EXTRACT PROVIDED ▸
Study of these remains has produced some remarkably interesting facts. The most important in the present context is that, judged by cranial form, we have in this one family a representative Neanderthal Man, a "Melanesian" woman who reminds us of the Ainu, a Mongolian Type, and another who is rather similar to the modern Eskimo woman. In commenting on these finds, Weidenreich expressed his amazement at the range of variation: (179)

The surprising fact is not the occurrence of palaeolithic types of modern man which resemble racial types of today, but their assemblage in one place and even in a single family, considering that these types are found today settled in far remote regions.

Forms similar to that of the "Old Man," as he had been named, have been found in Upper Palaeolithic, western Europe and northern Africa; those closely resembling the Melanesian type, in the neolithic of Indo-China, among the ancient skulls from the Cave of Lagoa Santa in Brazil, and in the Melanesian population of today; those closely resembling the Eskimo type occur among the pre-Columbian Amerindians of Mexico and other places in North America, and among the Eskimos of western Greenland of today.

Weidenreich then proceeds to point out subsequently that the upper Palaeolithic melting-pot of Choukoutien "does not stand alone." (180) In Obercassel in the Rhine Valley were found two skeletons, an old male and a younger female, in a tomb of about the same period as the burial in Choukoutien. He says, "The skulls are so different in appearance that one would not hesitate to assign them to two races if they came from separate localities." So confused is the picture now presented that he observes: (181)

Physical anthropologists have gotten into a blind alley so far as the definition and the range of individual human races and their history is concerned.

But one cannot push aside a whole problem because the methods applied and accepted as historically sacred have gone awry.

This extraordinary variability nevertheless still permits the establishment of lines of relationship which appear to crisscross in every direction as a dense network of evidence that these fossil remains, for the most part, belong to a single family.

Griffith Taylor links together Melanesians, Negroes, and American Indians. (182) The same authority proposes a relationship between Java Man and Rhodesian man. (183) He relates certain Swiss tribes which seem to be a pocket of an older racial stock with the people of northern China, the Sudanese, the Bushmen of South Africa, and the Aeta of the Philippines. (184) He would also link the Predmost Skull to Aurignacian folk and to the Australoids. (185) Macgowan (186) and Montagu (187) are convinced that the aboriginal populations of central and southern America contain an element of Negroid as well as Australoid people. Grimaldi Man is almost universally admitted to have been Negroid even though his remains lie in Europe, (188) and indeed so widespread is the Negroid type that even Pithecanthropus erectus was identified as Negroid by Buyssens. (189)

Huxley maintained that the Neanderthal race must be closely linked with the Australian aborigine, particularly from the Province of Victoria; (190) other authorities hold that the same Australian people are related to the famous Canstadt Race. (192) Alfred Romer relates Solo Man from Java with Rhodesian Man from Africa. (192) Hrdlicka likewise relates the Oldoway Skull with LaQuina Woman, LaChapelle and others to the basic African stock, and holds that they must also be related to Indian, Eskimo and Australian races. (193) Even the Mauer Jaw is held to be Eskimo in type. (194)

We cannot do better than sum up this general picture in the words of Sir William Dawson who, far in advance of his time, wrote in 1874: (195)

What precise relationship do these primitive Europeans bear to one another? We can only say that all seem to indicate one basic stock, and this is allied to the Hamitic stock of northern Asia which has its outlying branches to this day both in America and in Europe.

WORK ORDER ▸ List the four peoples to which Griffith Taylor relates certain Swiss tribes, according to the text on fossil human remains.

INFORMATION SUPPLIED ▸

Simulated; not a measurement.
{"formula": "Sc4AsSe2S", "space_group": "P2/m", "property": "plasma frequency and Fermi velocity", "method": {"name": "r²SCAN", "program": "The DFT code and BoltzTraP2 26.3.1", "known_error": "In our tests on 28 metals, its plasma frequencies missed the measured ones by 13% in the median and were mostly too high, most of all in the magnets Fe and FeSn, at 1.7 and 2.6 times the measured."}, "notes": ["BoltzTraP2 interpolated the bands from 7514 irreducible k-points. The sums over the Fermi surface are at 300 K, without spin–orbit coupling. The plasma frequency is Drude's, unscreened. All electrons are taken to have one mean free path λ, which isn't calculated. Correlations that make electrons heavier are left out."], "values": {"plasma_frequency_eV": 3.96, "rms_fermi_velocity_1e5_m_per_s": 5.02, "resistivity_times_mean_free_path_1e-16_ohm_m2": 16.7, "lowest_plasma_frequency_eV": 3.31, "highest_plasma_frequency_eV": 4.27, "resistivity_times_mean_free_path_along_best_axis_1e-16_ohm_m2": 14.5, "resistivity_times_mean_free_path_along_worst_axis_1e-16_ohm_m2": 23.0}, "structure": {"cell": {"a": 6.593, "b": 3.812, "c": 6.668, "beta": 109.31}, "sites": [["Sc", "2m", 0.263, 0, 0.7734], ["Sc", "2n", 0.2481, 0.5, 0.2316], ["As", "1a", 0, 0, 0], ["Se", "1f", 0, 0.5, 0.5], ["Se", "1g", 0.5, 0, 0.5], ["S", "1e", 0.5, 0.5, 0]], "relaxed_in": "r²SCAN", "starting_structure": "a calculated one from the Alexandria database"}, "ground_state": {"method": "r²SCAN", "program": "dft", "energy_above_hull_meV_per_atom": 28, "magnetic_order": "none"}, "notes_on_the_results": {"notes": ["The plasma frequency is 4.27 eV along b, 4.23 at 6° from a and 3.31 at 6° from the normal to the ab plane, with a root mean square of 3.96. On their own k-mesh, these sums have 0.47 states per eV and atom at the Fermi level.", "The resistivity times λ is 14.5 × 10⁻¹⁶ Ω m² along b, 14.9 at 7° from a and 23.0 at 7° from the normal to the ab plane, with a harmonic mean of 16.7."]}, "run_times": {"this_property": ["r²SCAN single point with band energies, 13 runs (8 atoms, 250 k-points): from 9 s (bands at 134 k-points) to 36 s (bands at 1,879 k-points) on 16 vCPUs (AMD EPYC), summing to 4.3 min.", "BoltzTraP2, band interpolation and Boltzmann transport, 4 runs (8 atoms, 6 bands): from 4 s (134 irreducible k-points) to 37 s (2,610 irreducible k-points) on 4 vCPUs (AMD EPYC), summing to 50 s.", "BoltzTraP2, band interpolation and Boltzmann transport (8 atoms, 6 bands, 7,514 irreducible k-points): 2.7 min on 32 vCPUs (AMD EPYC).", "Together these used 2.7 vCPU-hours."]}}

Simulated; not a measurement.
{"formula": "C9H8N4", "space_group": "P4_2/n", "property": "band gap", "method": {"name": "HSE06, without phonons or spin–orbit coupling, but for the values that name the coupling", "program": "dft", "known_error": "In our tests on crystals of molecules or rare-gas atoms, HSE06's gap was 2 to 4.6 eV narrower than our G₀W₀'s and 3.8 narrower than one measured band gap, though 0.3 above one edge of absorption."}, "notes": ["HSE06's band edges were sought on its k-mesh, at points where the ground state's bands lie at or near their edges, and where its own levels pointed to a narrower gap. So a place that symmetry doesn't fix is usually taken from those bands, and is only rough.", "Coordinates of k are in the reciprocal axes of the conventional cell."], "structure": {"origin_choice": 2, "cell": {"a": 8.236, "c": 6.561}, "sites": [["C", "2a", 0.25, 0.25, 0.25], ["C", "8g", 0.0343, 0.6973, 0.1255], ["C", "8g", 0.1356, 0.3532, 0.3822], ["H", "8g", 0.0556, 0.2752, 0.4722], ["H", "8g", 0.0609, 0.4311, 0.2855], ["N", "8g", 0.0457, 0.2243, 0.9831]], "relaxed_in": "r²SCAN+rVV10", "starting_structure": "a measured one from the Crystallography Open Database"}, "values": {"band_gap_eV": 7.37, "gap_type": "indirect, but nearly direct", "valence_top_at": "near k = (0.17, 0.25, 0)", "conduction_bottom_at": "Γ", "least_direct_gap_eV": 7.38, "least_direct_gap_at": "Γ", "band_gap_with_spin_orbit_eV": 7.37}, "ground_state": {"method": "r²SCAN+rVV10", "program": "dft", "energy_above_hull_meV_per_atom": 484, "band_gap_eV": 6.15, "magnetic_order": "none"}, "notes_on_the_results": {"notes": ["At their nearest, the two edges' k-points lie 0.23 Å⁻¹ apart.", "Spin–orbit coupling doesn't change the gap in r²SCAN on this structure, and so is taken not to change HSE06's."]}, "run_times": {"this_property": ["HSE06 single point with band energies (42 atoms, 3×3×3 k-mesh, bands at 7 k-points): 22 s on 16 vCPUs (AMD EPYC).", "r²SCAN single point (42 atoms, 24 k-points): 22 s on 4 vCPUs (Intel Xeon).", "r²SCAN single point (42 atoms, 96 k-points): 7 s on 16 vCPUs (AMD EPYC).", "r²SCAN single point with band energies, 2 runs (42 atoms, 24 k-points): 4 s (bands at 20 k-points) and 7 s (bands at 27 k-points) on 16 vCPUs (AMD EPYC).", "r²SCAN+SOC single point with band energies (42 atoms, 24 k-points, with a search for the band edges over many further k-points): 13 s on 16 vCPUs (AMD EPYC).", "Together these used 16 vCPU-minutes.", "Of these, the runs added for a study of the band edges with spin–orbit coupling (methods run: r²SCAN, r²SCAN+SOC) used 9.7 vCPU-minutes.", "A calculation may also rest on runs that weren't added for it."]}}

RESPONSE BELOW ▸
- The people of northern China
- The Sudanese
- The Bushmen of South Africa
- The Aeta of the Philippines